Apocope on “On My Way Back”: "I recently joined your blog while you were away and have found it immensely helpful.  You have given me a new perspective on my situation and have helped me move forward in my quest to embrace my maleness and everything to which that entitles me.  Thanks."



Saturday, June 22, 2013

Absolutism



All during Benedict XVI’s pontificate I never quite understood what he was talking about in his repeated condemnation of “relativism.”  It has just dawned on me that the opposite of relativism must be absolutism.  

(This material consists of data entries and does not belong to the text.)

tetragonal WCrFeO6 [P4_2nm], temperature: 300, mass of: W, mass: 127.6 by Boltzmann equation in the hybrid HSE06, with W's mass set to 127.6 (remark: without scattering by spins) -> mean lattice thermal conductivity at 300 K by the Boltzmann equation in HSE06, with one element's mass changed 8.63 W/(m K), lattice thermal conductivity in its best direction at 300 K by the Boltzmann equation in HSE06, with one element's mass changed 8.82 W/(m K), lattice thermal conductivity in its worst direction at 300 K by the Boltzmann equation in HSE06, with one element's mass changed 8.25 W/(m K), ratio of the best direction's lattice thermal conductivity to the worst's at 300 K by the Boltzmann equation in HSE06, with one element's mass changed 1.07, mean lattice thermal conductivity with one isotope of each element at 300 K by the Boltzmann equation in HSE06, with one element's mass changed 8.66 W/(m K), lattice thermal conductivity along a at 300 K by the Boltzmann equation in HSE06, with one element's mass changed 8.82 W/(m K)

Computed values

Within DFT (r2SCAN), triclinic HfSnSiGeO$_7$ (P1, #1) (remark: without LO-TO splitting) is found to have a highest optical phonon frequency at Γ of 954 1/cm.
Within GFN1-xTB (tight binding), hexagonal InP (P6$_3$/mmc, #194) (P = 2 GPa) (remark: without LO-TO splitting) is found to have a highest optical phonon frequency at Γ of 263 1/cm. When InP (zinc blende (B3), F-43m) at ambient pressure is measured, the highest zone-centre phonon is 306.9 cm⁻¹ (confocal micro-Raman).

Simulation summary

At the HSE level, interstitial H near the interface of SiO2 on Si(001) (model 2) (0.1 Å into the Si from interface 2, bonded to 2 Si at charge +1, bonded to 1 Si at charge -1) (remark: one site in one model; this method missed its lab check) shows an isotropic part of the 29Si hyperfine tensor at the atom with the largest spin, charge state 0 of -154.8 MHz. At the HSE level, an N dangling bond (backed by two Si) near the interface of nitrided SiO2 on Si0.75Ge0.25(110) strained to Si (0.2 Å from interface 2 on the Si0.75Ge0.25 side) (remark: one site in one model; the defect moves or rebonds away from this site; this method missed its lab check) shows an isotropic part of the 29Si hyperfine tensor at the atom with the largest spin, charge state 0 of -308.1 MHz. According to HSE, an O vacancy with added H near the interface of SiO2 on the polar faces of 4H-SiC (0.9 Å into the a-SiO2 from interface 1, (0001) Si face of 4H-SiC in contact with SiO2) (remark: one site in one model; the passivant doesn't stay bonded at the defect; this method missed its lab check) has an isotropic part of the 29Si hyperfine tensor at the atom with the largest spin, charge state +2 of -441.9 MHz. At the HSE level, a Si dangling bond (backed by three N) near the interface of SiO2 on Si3N4 (2.0 Å into the amorphous Si3N4 from interface 1) (remark: one site in one model; this method missed its lab check) shows an isotropic part of the 29Si hyperfine tensor at the atom with the largest spin, charge state 0 of -873.9 MHz.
Calculated properties

Crystal; Symmetry; Method; Remark; Result
trigonal ZrSc₂Y₂P₃; P3̄m1, no. 164; r²SCAN+rVV10; the magnetic order is undecided; magnetization M 0.1 μ_B/atom
triclinic SbSe₃; P1̄, no. 2; r²SCAN+rVV10; -; magnetization M 0.0 μ_B/atom
V3W5Cu2; Pbcm; r2SCAN meta-GGA; the magnetic order is undecided; "largest site-resolved magnetic moment 0.86 μ_B; spontaneous magnetization 0.04 T; abs(P(EF)) 9 %; energy gain of the FM state over the most stable alternative spin configuration 1 meV per magnetic atom"
triclinic Ti₂BiO₆; P1̄, no. 2; r²SCAN+rVV10; -; formation energy per atom -2.6 eV/atom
First-principles data

compound  space group  system  functional  remark  surface energy per unit area [J m⁻²]
ordered InAs0.5Sb0.5  P3m1  (11-20) facet, 8.9 Å thick layer  CHGNet 0.3.0 (machine-learned potential)  -  0.1
tetragonal LaC2  -  (110) facet, 8.4 Å thick layer  PET-OMat-S (machine-learned potential)  -  0.5
cassiterite (SnO2)  -  (001) facet, 8.1 Å thick layer  MACE-MPA-0 (machine-learned potential)  -  1.9
SnCd2Te3  I4/mmm  (100) facet, 4.4 Å thick layer  PET-OMat-S (machine-learned potential)  -  0.1
ZrGeO4  I41/a  (001) surface, 5.3 Å film  rigid-ion Morse (force field)  -  1.4
ordered TaAs0.5P0.5  Imm2  (010) facet, 3.4 Å thick layer  PBE  -  1.7
PdSe2  Pa-3  (111) facet, 3.6 Å thick layer  PBE  -  0.6
ordered NiGe0.5Si0.5  P21  (001) facet, 13.8 Å thick layer  r2SCAN+rVV10  doubtful: it includes the strain energy of another functional's geometry  1.0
Simulation summary

formula & space group & functional & remark & result \\
\hline
Sr2AlTaO6 & R-3 & DD-r2SCANH & - & calculated direct gap E_g,dir 6.304 eV \\
AsSe4SF & P1 & LDA & doubtful: it includes the strain energy of another functional's geometry & mixing energy relative to AsS5F and AsSe5F in the P1 structure 8.501 meV atom⁻¹ \\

1. AlClF* → AlCl* + F* on Al/Rh-terminated RhAl(110): optB88-vdW//rev-vdW-DF2 (remark: the same calculation in rev-vdW-DF2 missed its lab check) activation barrier from the adsorbed reactant 0.82 eV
Calculated properties

NaScIn2Cl6 in R3, Mg substituting for In (site 2 of 2), 1 in 8 by r²SCAN -> net spin moment of the cell 1 μB, largest spin moment on one atom 0.221 μB
In4Ga2AsSb5 in P3m1, Hg substituting for In (site 2 of 4), 1 in 12 by LDA (remark: doubtful) -> net spin moment of the cell 0.000 μB, largest spin moment on one atom 0.000 μB
SnNiCu₂O₄ in P2/m, Mg-for-Cu substitution (Mg_Cu) (site 1 of 2), 1 out of 8 by r2SCAN+rVV10 (remark: doubtful: the moment doesn't fit the electron count, so bands are partly filled on this k-mesh) -> net spin moment of the cell 7.833 μB, largest spin moment on one atom 1.658 μB
Bi₂SrO₄ in R3̄m, Sn-for-Bi substitution (Sn_Bi), 1 out of 8 by vdW-DF (remark: doubtful: the moment doesn't fit the electron count, so bands are partly filled on this k-mesh) -> net spin moment of the cell 0.556 μB, largest spin moment on one atom 0.115 μB
CuAsF₅ in C2/c, O-for-F substitution (O_F) (next to 1 As), 1 out of 20 by r2SCAN+D3(BJ) (remark: not the ground state) -> net spin moment of the cell 5 μB, largest spin moment on one atom 1.054 μB
In₃Sc₄N₇ in Imm2, C-for-N substitution (C_N) (site 3 of 7), 1 out of 14 by HSE06 (remark: doubtful) -> net spin moment of the cell 0.500 μB, largest spin moment on one atom 0.128 μB
Li2MnF5 in C2/c, neutral Li vacancy, 32-atom cell by AM05 -> net spin moment of the cell 1 μB, largest spin moment on one atom 3.548 μB
HfTiO4 in P-421m, Cl substituting for O (next to 2 Hf and 1 Ti), 1 in 16 by mBJ -> net spin moment of the cell 1 μB, largest spin moment on one atom 0.741 μB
Crystal	System	Theory	Remark	Quadrupole coupling C_Q of ¹⁷O [MHz]
amorphous InGaZnO<sub>4</sub> (a-InGaZnO<sub>4</sub>)	O atom (bonded to 2 In and 1 Ga; to 1 In, 1 Ga and 1 Zn without the defect; 2.58 Å from the defect) at interstitial H (charge -1; as H on metal; nearest metals In at 1.9 Å, Ga at 2.0 Å, Zn at 2.6 Å, Ga at 3.1 Å and Zn at 3.4 Å)	LAK on r2SCAN geometries	such values missed their lab check; a learned potential made the glass; usually not the lowest form at this charge	4.68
Computed values

| Compound | Symmetry | Case | Theory | Calculated largest gap near E<sub>F</sub> [eV] | Calculated gap between the highest occupied and lowest unoccupied levels [eV] |
|---|---|---|---|---|---|
| tetragonal AsBa<sub>2</sub>F<sub>2</sub>SbZn<sub>2</sub> | P4mm | neutral vacancy on the zinc sublattice (VZn), calculated in a cell of 32 atoms | hybrid DFT (HSE06) | 0.708 | 0.000 |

Computed values

crystal  symmetry  case  theory  remark  result
non-crystalline InGaZnO4  -  one H2O molecule, deepest energy well in a single cell, centered 2.01 Å from the closest atom of the undisturbed matrix, with a closest contact of 1.46 Å between H and O  r2SCAN+rVV10  not checked against measurements; a learned potential made the glass; for the intact gas, which may also react with the glass  ΔE_sol (free gas → dissolved state, negative if exothermic) -0.42 eV; zero-point correction to the dissolution energy 0.12 eV
Al3Ni  Pnma, no. 62  Ni_Al defect, Wyckoff position 4c (Al)  RPBE + dilute-defect thermodynamics  not checked against measurements  low-T effective defect formation energy, E_f^eff, for the on-stoichiometry crystal 1.29 eV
First-principles data

LaPtGa3 (space group I4mm) by DFT (PBEsol) -> energy of formation -0.85 eV/atom
CsRb$_2$MgI$_5$ (space group No. 71) by DFT-LDA -> energy of formation -1.68 eV/atom
RuMo$_2$Al (space group No. 40) by r2SCAN meta-GGA -> energy of formation -0.23 eV/atom
ordered YSc$_{0.5}$In$_{0.5}$N$_2$ (space group No. 160) by DFT (PBEsol) -> energy of formation -1.40 eV/atom
HfV$_3$N$_4$ (space group No. 139) by DFT (PBEsol) -> energy of formation -1.27 eV/atom
BaIr$_2$Sb$_2$ (space group No. 139) by HSE06 hybrid DFT (remark: doubtful: it includes the strain energy of another functional's geometry) -> energy of formation -0.60 eV/atom
ordered Mg$_{0.8}$Zn$_{0.2}$O (space group No. 71) by WC -> energy of formation -2.61 eV/atom
LaPtP (space group No. 187) by RPA@r²SCAN -> energy of formation -1.41 eV/atom
LuAuO2 (space group R-3m) by MS2 (remark: doubtful: it includes the strain energy of another functional's geometry) -> energy of formation -2.26 eV/atom
Zn$_2$ZrO$_4$ (space group No. 12) by revTPSS (remark: doubtful: it includes the strain energy of another functional's geometry) -> energy of formation -2.19 eV/atom
NaLiSe (space group No. 166) by DFT-LDA -> energy of formation -1.06 eV/atom
Hf$_2$VIrO$_8$ (space group No. 35) by DFT (PBEsol) -> energy of formation -2.57 eV/atom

DFT results

I$_{\mathrm{i}}^{×}$ in AlIO$_{6}$Ra in #149 (27-atom cell) was studied in DFT (PBEsol) (remark: doubtful: the cell's symmetry or starting geometry may have kept it from a lower structure), where its total spin moment m$_{s}$ of the cell equals 1 Bohr magnetons and its largest on-site spin moment equals 0.404 Bohr magnetons.

F$_{\mathrm{i}}^{×}$ in AgF$_{6}$FrGe in #149 (27-atom cell) was studied in TASK, where its total spin moment m$_{s}$ of the cell equals 0.995 Bohr magnetons and its largest on-site spin moment equals 0.333 Bohr magnetons.

Va$_{\mathrm{O}}^{×}$ (next to 2 Co, 1 Fe and 1 Ni) in CoFeNiO$_{4}$ in #74 (28-atom cell) was studied in r2SCAN meta-GGA (remark: doubtful: the run may have ended in a false, metastable or unconverged electronic or spin state), where its total spin moment m$_{s}$ of the cell equals 32 Bohr magnetons.

Si$_{\mathrm{Tl}}$ in Cs$_{2}$F$_{6}$NaTl in #225 (1 in 4) was studied in TASK (remark: doubtful), where its total spin moment m$_{s}$ of the cell equals 1.006 Bohr magnetons.

Y substituting for Zr in BaZrO3 in I4/mcm (1 in 8) was studied in r2SCAN meta-GGA, where its total spin moment m$_{s}$ of the cell equals 0.999 Bohr magnetons and its largest on-site spin moment equals 0.070 Bohr magnetons.

Ti substituting for Bi in YCd2BiO6 in R3 (1 in 4) was studied in MS1, where its total spin moment m$_{s}$ of the cell equals 1 Bohr magnetons and its largest on-site spin moment equals 0.191 Bohr magnetons.

Within DFT (PBEsol), Va$_{\mathrm{P}}^{×}$ (site 1 of 4) in AsIn$_{6}$NP$_{4}$ in #156 (36-atom cell) (remark: doubtful) is found to have a total spin moment m$_{s}$ of the cell of 0.107 Bohr magnetons and a largest on-site spin moment of 0.010 Bohr magnetons.

Cd$_{\mathrm{Cu}}$ in Ba$_{2}$BiCuO$_{6}$ in #139 (1 in 4) was studied in MS-PBEl (remark: doubtful), where its total spin moment m$_{s}$ of the cell equals 0.001 Bohr magnetons and its largest on-site spin moment equals 0.001 Bohr magnetons.

Within TASK, Se$_{\mathrm{N}}$ (5-fold site) in IN$_{3}$Rb$_{2}$ in #127 (1 in 12) is found to have a total spin moment m$_{s}$ of the cell of 0.999 Bohr magnetons and a largest on-site spin moment of 0.331 Bohr magnetons.

Va$_{\mathrm{O}}^{×}$ (next to 1 Nb and 2 Ni) in NbNiO$_{4}$ in #109 (36-atom cell) was studied in SOGGA11, where its total spin moment m$_{s}$ of the cell equals 7.952 Bohr magnetons and its largest on-site spin moment equals 1.221 Bohr magnetons.

Within DFT-LDA, a neutral Cl interstitial in Na3InCl6 in R3 (30-atom cell) is found to have a total spin moment m$_{s}$ of the cell of 1 Bohr magnetons and a largest on-site spin moment of 0.382 Bohr magnetons.

Vanadium replacing Sb in Sb$_{2}$Se$_{2}$Te in #166 (1 in 14) was studied in BEEF-vdW, where its total spin moment m$_{s}$ of the cell equals 2 Bohr magnetons and its largest on-site spin moment equals 2.092 Bohr magnetons.

Nb$_{\mathrm{Co}}^{×}$ in double perovskite CoNbO$_{6}$Sr$_{2}$ in #225 (40-atom cell) was studied in r2SCAN+rVV10, where its total spin moment m$_{s}$ of the cell equals 10 Bohr magnetons and its largest on-site spin moment equals 2.780 Bohr magnetons.

Within r2SCAN+D3(BJ)-ATM, Ga$_{\mathrm{C}}$ in CN$_{2}$Zn in #5 (1 in 8) is found to have a total spin moment m$_{s}$ of the cell of 1 Bohr magnetons and a largest on-site spin moment of 0.623 Bohr magnetons.

Within r2SCAN meta-GGA, N$_{\mathrm{O}}$ (site 1 of 2) in GaLiMn$_{2}$O$_{6}$ in #146 (16.7% N) (remark: doubtful) is found to have a total spin moment m$_{s}$ of the cell of 5 Bohr magnetons and a largest on-site spin moment of 2.628 Bohr magnetons.

Va$_{\mathrm{Ca}}^{×}$ (site 2 of 3) in As$_{4}$Ca$_{5}$P$_{4}$ in #12 (26-atom cell) was studied in r2SCAN meta-GGA, where its total spin moment m$_{s}$ of the cell equals 2 Bohr magnetons and its largest on-site spin moment equals 0.206 Bohr magnetons.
We ran r²SCAN+rVV10 on chalcopyrite AgAlS2 and found that its volume is 21 Å³ per atom. Experiment gives it a volume of 20.80 Å³/atom (diffraction).
When BeAl2O4 in Pnma is calculated with PET-OMat (a learned potential that was trained on PBE), at its own relaxed structure and not DFT's, the volume is 8 Å³ per atom. As measured, it has a volume of 8.14 Å³/atom (diffraction).
We ran HSEsol on lead chlorapatite (Pb5(PO4)3Cl) and found that its volume is 15 Å³ per atom. Experiment gives it a volume of 15.09 Å³/atom (diffraction).
We ran vdW-DF2 on Ag2MoI4O14 in C2/c and found that its volume is 16 Å³ per atom. When it is measured, the volume is 14.80 Å³/atom (293 K, diffraction).
When wurtzite AlN in P63mc is calculated with HSE06, the volume is 10 Å³ per atom. Experimentally, it has a volume of 10.43 Å³/atom (diffraction).
When cobalt boride (Co2B) in I4/mcm is calculated with optB86b-vdW, the volume is 9 Å³ per atom. Experimentally, Co2B (I4/mcm) has a volume of 8.85 Å³/atom (diffraction).
When antifluorite Na2S in Fm-3m is calculated with RPBE, the volume is 25 Å³ per atom. Measurements on it find a volume of 23.39 Å³/atom (diffraction).
When SrHfO3 in Pnma is calculated with revPBE, the volume is 14 Å³ per atom.
When CaB3O3(OH)5·4H2O in P21/c is calculated with vdW-DF3-opt2 (remark: it relaxed far from the starting structure), the volume is 8 Å³ per atom.
We ran HSE06+D3 on rock-salt TmAs in Fm-3m and found that its volume is 22 Å³ per atom. Experimentally, it has a volume of 23.28 Å³/atom (diffraction).
We ran PBEsol on cubic EuTiO3 and found that its volume is 12 Å³ per atom. In the lab, EuTiO3 (Pm-3m) shows a volume of 11.91 Å³/atom (diffraction).
We ran PBE0 on Li(H2SeO3)(HSeO3) in Pc and found that its volume is 12 Å³ per atom. Experiment gives it a volume of 10.82 Å³/atom (diffraction).
We ran revPBE+D3 on CeCo3B2 in P6/mmm and found that its volume is 11 Å³ per atom. Experiment gives CeCo3B2 (P6/mmm) a volume of 11.23 Å³/atom (diffraction).
When cerium nickel carbide (CeNiC2) in Amm2 is calculated with HSEsol, the volume is 13 Å³ per atom.
We ran revTPSS on Bi7O5F11 in C2 and found that its volume is 15 Å³ per atom. Measurements on Bi7O5F11 (C2) find a volume of 14.85 Å³/atom (293 K, diffraction).
When Cr3Si-type Mo3Al is calculated with PET-MAD (a learned potential that was trained on r²SCAN), at its own relaxed structure and not DFT's, the volume is 15 Å³ per atom.
When otavite (CdCO3) is calculated with r²SCANh, the volume is 11 Å³ per atom. Measurements on it find a volume of 11.39 Å³/atom (diffraction).
When FeSb2O4 in P42/mbc is calculated with PBE+U, the volume is 17 Å³ per atom. In experiments on FeSb2O4 (P42/mbc), the volume is 15.60 Å³/atom (diffraction).
We ran HSEsol on skutterudite CoAs3 and found that its volume is 17 Å³ per atom. Experiment gives it a volume of 17.20 Å³/atom (diffraction).
We ran revPBE+D3 on Ca3Cr2Si3O12 in Ia-3d and found that its volume is 11 Å³ per atom. In experiments on it, the volume is 10.79 Å³/atom (diffraction).
When orthoferrite SmFeO3 is calculated with rev-vdW-DF2, the volume is 12 Å³ per atom. Experimentally, it has a volume of 11.63 Å³/atom (diffraction).
We ran PET-MAD (a learned potential that was trained on r²SCAN), at its own relaxed structure and not DFT's on intermetallic YRh2 in Fd-3m and found that its volume is 18 Å³ per atom. In the lab, it shows a volume of 17.56 Å³/atom (diffraction).
We ran LDA on gadolinium boride (GdB6) in Pm-3m and found that its volume is 10 Å³ per atom. In experiments on it, the volume is 9.93 Å³/atom (diffraction).
We ran BEEF-vdW on CdSb in Pbca and found that its volume is 31 Å³ per atom. Experimentally, it has a volume of 28.46 Å³/atom (diffraction).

| Formula | System | Method | Remark | Result |
|---|---|---|---|---|
| detachment of the hexafluoroacetylacetonato ligand from Ir(hfac)(CO)₂ to form Ir(CO)₂ on Ir(211) (reactant and both products adsorbed) | hfac: hexafluoroacetylacetonate | rev-vdW-DF2 | this method missed its lab check | activation energy from the adsorbed reactant 0.31 eV; TS energy vs. gas-phase reactant -3.90 eV |
| CHCHCHCHC* → CHCHCHC* + CH* on Ru(0001) | - | RPBE//rev-vdW-DF2 | - | activation energy from the adsorbed reactant 1.14 eV |
| decomposition of surface-bound NH₂NH to surface-bound NHNH and hydrogen adatom on Rh(111) | - | RPBE//rev-vdW-DF2 | - | activation energy from the adsorbed reactant 1.11 eV |
| W(C₂H₅)Cl₄* → WCl₄* + C₂H₅* on W(110) | - | optB88-vdW//rev-vdW-DF2 | the same calculation in rev-vdW-DF2 missed its lab check; only an estimate, as no saddle converged | activation energy from the adsorbed reactant 0.45 eV |
| elementary step Ta(C₂H₄)(CH₃)₃Cl* + * → Ta(CH₃)₃Cl* + C₂H₄* on Al-terminated Al₃Ta(110) | - | r2SCAN+rVV10//rev-vdW-DF2 | the same calculation in rev-vdW-DF2 missed its lab check; a lower path, on which other bonds change too, may exist | activation energy from the adsorbed reactant 1.61 eV |
| elementary step Ta(CH₃O)₂* + * → Ta(CH₃O)* + CH₃O* on Si-terminated TaSi₂(101̄2) | - | RPBE//rev-vdW-DF2 | - | activation energy from the adsorbed reactant 0.02 eV |
| reaction AlH2(N(CH3)3)* → AlH2* + N(CH3)3* on Al-terminated γ-TiAl(110) | - | rev-vdW-DF2 | this method missed its lab check | activation energy from the adsorbed reactant 0.57 eV |
| elementary step SiBr₄* → SiBr₃* + Br* on the Si-terminated (210) surface of TiSi (cell with b < c < a) | - | RPBE//rev-vdW-DF2 | the saddle is mainly another motion than the bond's breaking; the reactant is unbound in this method, so this means little | activation energy from the adsorbed reactant 0.28 eV |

Crystal; Space group; Theory; Band gap of the paramagnetic state from DMFT [eV]; m*/m_band (DMFT); Coefficient of the T-linear electronic heat capacity per formula unit in DMFT [mJ/(mol K²)]; Largest DMFT instantaneous on-site magnetic moment (z component) [μB]; Largest persistent on-site moment along one axis in the paramagnetic DMFT solution [μB]
Ni₃Ir₁₃; #38; PBEsol+DMFT at 600 K with a fixed double counting, paramagnetic; 0.0; 1.16; 46.7; 1.09; 0.22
Calculations on the Al-S pair (Al on Cu's site and S on Cu's site) in cubic Cu (copper) (Fm-3m, #225) (108-site supercell, 3.72 Å apart, on lattice sites 3.57 Å apart, sharing 4 host neighbours) with RPBE on rescaled r2SCAN geometries (remark: the same calculation in r2SCAN missed its lab check on indium's pairs in Cu and Ag) yield a binding energy (positive if they attract) of 0.010 eV. With PBE0-D3(BJ)//ωB97X-D3(BJ), we obtain for the gas-phase dissociative electron attachment e⁻ + SiCl2(NCMe) → SiCl2⁻ + MeCN (NCMe: acetonitrile) (remark: not checked against measurements) a thermochemical threshold energy at 0 K of -0.79 eV. Calculations on GaSe monolayer, free-standing, with one top-side Se point vacancy and one Ga atom (where it lands from above, in a periodic sheet of 63 atoms) with HSE06+rVV10 on r2SCAN+rVV10 geometries yield a highest filled level relative to the vacuum (on the atom's side) of -5.35 eV and a lowest empty level relative to the vacuum (on the atom's side) of -4.30 eV. With r2SCAN-D4//ωB97X-D3(BJ), we obtain for the vapor-phase elimination of atomic Cl from MoSCl4 to give MoSCl3 (remark: not checked against measurements) a bond dissociation energy at 0 K of 2.41 eV. With LAK on r2SCAN geometries, we obtain for an O atom (bonded to 1 In, 1 Ga and 1 Zn at 1.86 to 2.05 Å) in InGaZnO4 in a low-density amorphous state at 4.75 g/cm³ (defect-free, quenched sample 5) (remark: such values missed their lab check; a learned potential made the glass) a quadrupole coupling C_Q of ¹⁷O of 4.96 MHz. Calculations on the reaction C5H13O3Si* + H* → C5H14O3Si at a full inhibitor layer of trimethoxy(propyl)silane (bound by Si(nPr)(OMe)3 + H* → SiC5H13O2* + CH4O; 2.5 per nm²) on amorphous HfO2 with 6.7 OH per nm² (1.19 nm² cell) with transition-state theory on ωB97M-V//r2SCAN+rVV10 (remark: r2SCAN+rVV10 missed its lab check on layers' densities and losses; a higher saddle may lie on the way; one patch of a glass that a learned potential made; the loss may only thin the layer) yield a log10 of the net rate per site in s⁻¹, ignoring competing reactions (150 °C) of -5.2, a log10 of the net rate per site in s⁻¹, ignoring competing reactions (250 °C) of 0.0, a log10 of the net rate per site in s⁻¹, ignoring competing reactions (350 °C) of 3.4 and a log10 of the net rate per site in s⁻¹, ignoring competing reactions (450 °C) of 5.6. With PBE0-D3(BJ)//ωB97X-D3(BJ), we obtain for the gas-phase dissociative ionization e⁻ + CF3CF=CHF → CF3CFCH⁺ (rearranged) + F + 2 e⁻ (parent molecule: (Z)-1,2,3,3,3-pentafluoropropene) a thermochemical threshold energy at 0 K of 12.85 eV. With r2SCAN+rVV10//rev-vdW-DF2, we obtain for the reaction Ru(CH3)(Cp)* → Ru(Cp)* + CH3* on Ru(0001) (remark: the same calculation in rev-vdW-DF2 missed its lab check; no saddle, as the path falls straight to the products) an energy of the proposed path's top above the adsorbed reactant of 0.34 eV.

DFT results

With WC, we obtain for the magnesium nickel oxide MgNi<sub>3</sub>O<sub>4</sub> [R-3m, No. 166] (biaxially strained by +2.4% in the (11-20) plane) a theoretical band gap E<sub>g</sub> of 0.7 eV.
Calculations on Mo<sub>3</sub>Ru<sub>6</sub>Co intermetallic [P3m1, No. 156] ((0001) in-plane biaxial strain of -2.25%, no out-of-plane cell relaxation) with PET-OMat-S (machine-learned potential) yield an E<sub>strained</sub> − E<sub>unstrained</sub> of 28.49 meV/atom and an average in-plane stress (tensile positive) of -15.38 GPa.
DFT results

hexagonal CoNi₃Si₂ [P-6m2, hexagonal] by optB88-vdW -> calculated band gap 0.0 eV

 So I guess I am a relativist, in that I have an aversion to dogmatism and think that there are few absolutes in life.  Especially in matters sexual there are all sorts of factors that make one situation, one relationship, one person’s practice different from another.



Friday, June 21, 2013

Change of Consciousness.


I have found some more inspirational remarks on Conner Habib’s blog (link on this blog in lower right hand column.)  Conner talks about the spiritual dimension of sex and identifies its primordial manifestation in the change of consciousness we experience in our erotic ecstasies as we reach one type of orgasm or another.  We need to develop our orgasmic life as part of our sex-positive life-view.  If this was accepted as healthy psychological and spiritual thinking, our world would be a better place.  There would be more peace within males and more peace between males.  My dream is of a world where men fuck each other rather than kill each other.  As somebody remarked to me recently, developing gay life would be as effective a way of population control as is war.  Men having sex with men rather than making babies.  

 One could even think that here we touch on the no longer appropriate character of the historical Catholic teaching that sex should always be open to procreation.  It belongs to a world that could not afford to miss one baby, because few survived.  Life has moved on.  There is something to be said for giving life by having babies, but there is something to be said by giving life through sex without having babies.